NOOSA – The other day I tweeted an alarming story that had been raised in the Papua New Guinea parliament by East Sepik Governor Alan Bird.
“The latest observer lost was James Numbaru, an employee of PNG's National Fisheries Authority, who went missing in mysterious circumstances in the sea near Nauru last year,” Radio New Zealand had reported.
My tweet read: “In recent years 18 official #PNG fisheries observers have ‘disappeared’ from foreign fishing vessels. Eighteen! Their job is to look out for illegalities. Only now has the matter been raised in the PNG parliament.”
Well this brief note had a big reaction: so far it has reached more than 5,000 people and triggered over 160 interactions with readers.
This morning I’ve received an email from Philip ‘Flipper’ Brown, a Hawaii-based American Fisheries Observer whose beat is North Central Pacific.
“Aloha,” wrote Flipper. “I read a retweet from you about the disappearance of 18 PNG fisheries observers.
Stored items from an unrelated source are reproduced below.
Formula	Functional	Remark	Result
amorphous Si50N39H11 at 2.552 g/cm³	r2SCAN+rVV10	a learned potential made the glass	harmonic vibrational heat capacity per unit mass at 100 K 0.204 J/(g K); harmonic vibrational heat capacity per unit mass at 150 K 0.367 J/(g K); harmonic vibrational heat capacity per unit mass at 200 K 0.513 J/(g K); harmonic vibrational heat capacity per unit mass at 250 K 0.638 J/(g K); harmonic vibrational heat capacity per unit mass at 300 K 0.740 J/(g K); harmonic vibrational heat capacity per unit mass at 400 K 0.889 J/(g K)
amorphous Si–O–N (38.5 at.% Si, 30.8 at.% O and 30.8 at.% N)	r2SCAN+rVV10	a learned potential made the glass	harmonic vibrational heat capacity per unit mass at 500 K 0.962 J/(g K); harmonic vibrational heat capacity per unit mass at 600 K 1.03 J/(g K)
amorphous Ge29Ga14Se40Te17	r2SCAN+rVV10	a learned potential made the glass	harmonic vibrational heat capacity per unit mass at 100 K 0.212 J/(g K); harmonic vibrational heat capacity per unit mass at 150 K 0.251 J/(g K); harmonic vibrational heat capacity per unit mass at 200 K 0.268 J/(g K); harmonic vibrational heat capacity per unit mass at 250 K 0.278 J/(g K); harmonic vibrational heat capacity per unit mass at 300 K 0.283 J/(g K); harmonic vibrational heat capacity per unit mass at 400 K 0.289 J/(g K)
amorphous FeBP (atomic ratio Fe:B:P = 61:21:18)	r²SCAN	a learned potential made the glass	harmonic vibrational heat capacity per unit mass at 100 K 0.241 J/(g K); harmonic vibrational heat capacity per unit mass at 150 K 0.351 J/(g K); harmonic vibrational heat capacity per unit mass at 200 K 0.421 J/(g K); harmonic vibrational heat capacity per unit mass at 250 K 0.467 J/(g K); harmonic vibrational heat capacity per unit mass at 300 K 0.498 J/(g K); harmonic vibrational heat capacity per unit mass at 400 K 0.534 J/(g K)
amorphous Ta92Nb8 oxide	r2SCAN+rVV10	a learned potential made the glass	harmonic vibrational heat capacity per unit mass at 500 K 0.358 J/(g K); harmonic vibrational heat capacity per unit mass at 600 K 0.371 J/(g K)
amorphous Si77C15H8 at 2.190 g/cm³	r2SCAN+rVV10	a learned potential made the glass	harmonic vibrational heat capacity per unit mass at 100 K 0.279 J/(g K); harmonic vibrational heat capacity per unit mass at 150 K 0.457 J/(g K); harmonic vibrational heat capacity per unit mass at 200 K 0.595 J/(g K); harmonic vibrational heat capacity per unit mass at 250 K 0.696 J/(g K); harmonic vibrational heat capacity per unit mass at 300 K 0.769 J/(g K); harmonic vibrational heat capacity per unit mass at 400 K 0.862 J/(g K)
amorphous Si75Y25 oxide	r2SCAN+rVV10	a learned potential made the glass	harmonic vibrational heat capacity per unit mass at 100 K 0.239 J/(g K); harmonic vibrational heat capacity per unit mass at 150 K 0.366 J/(g K); harmonic vibrational heat capacity per unit mass at 200 K 0.469 J/(g K); harmonic vibrational heat capacity per unit mass at 250 K 0.553 J/(g K); harmonic vibrational heat capacity per unit mass at 300 K 0.621 J/(g K); harmonic vibrational heat capacity per unit mass at 400 K 0.724 J/(g K)
amorphous Sn–Zn–In–O (18.5 at.% Sn, 15.8 at.% Zn, 5.1 at.% In and 60.6 at.% O)	r2SCAN+rVV10	a learned potential made the glass	harmonic vibrational heat capacity per unit mass at 500 K 0.470 J/(g K); harmonic vibrational heat capacity per unit mass at 600 K 0.485 J/(g K)
amorphous Al–B–Si–O (22.4 at.% Al, 13.8 at.% B, 3.1 at.% Si and 60.6 at.% O)	r2SCAN+rVV10	a learned potential made the glass	harmonic vibrational heat capacity per unit mass at 500 K 1.07 J/(g K); harmonic vibrational heat capacity per unit mass at 600 K 1.15 J/(g K)
amorphous Ta–Al–O (21.4 at.% Ta, 10.1 at.% Al and 68.6 at.% O)	r2SCAN+rVV10	a learned potential made the glass	harmonic vibrational heat capacity per unit mass at 500 K 0.411 J/(g K); harmonic vibrational heat capacity per unit mass at 600 K 0.428 J/(g K)
amorphous SiB:H (39 at.% Si, 45 at.% B and 16 at.% H, 1.946 g/cm3)	r2SCAN+rVV10	a learned potential made the glass	harmonic vibrational heat capacity per unit mass at 100 K 0.275 J/(g K); harmonic vibrational heat capacity per unit mass at 150 K 0.468 J/(g K); harmonic vibrational heat capacity per unit mass at 200 K 0.641 J/(g K); harmonic vibrational heat capacity per unit mass at 250 K 0.790 J/(g K); harmonic vibrational heat capacity per unit mass at 300 K 0.913 J/(g K); harmonic vibrational heat capacity per unit mass at 400 K 1.09 J/(g K)
amorphous Zr–Hf–Mg–O (16 at.% Zr, 12.8 at.% Hf, 6.8 at.% Mg and 64.4 at.% O)	r2SCAN+rVV10	a learned potential made the glass	harmonic vibrational heat capacity per unit mass at 500 K 0.451 J/(g K); harmonic vibrational heat capacity per unit mass at 600 K 0.466 J/(g K)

“The Association for Professional Observers is very interested in keeping track of such things, and I am trying to track down the source of your statistic or where I might find any records of these deaths.
“We only have records of six deaths(that’s what it means when someone disappears at sea) - all good well-intentioned people trying to make a living and protect our resources.
“Anything you could do to point me in the right direction would be appreciated .
“Illegal, unregulated and unreported fishing accounts for at least 14% and up to 30% of the total world seafood catch, so we are up against a huge financial interest that will kill an observer with impunity.
“If four mailmen were to disappear the reaction would be immediate. Any help would be appreciated.”
I’ve sent on Flipper’s request to Radio New Zealand, but any assistance readers’ are able to offer will be taken up by Flipper and his colleagues to help keep the Pacific safe for fisheries observers and environmentally secure.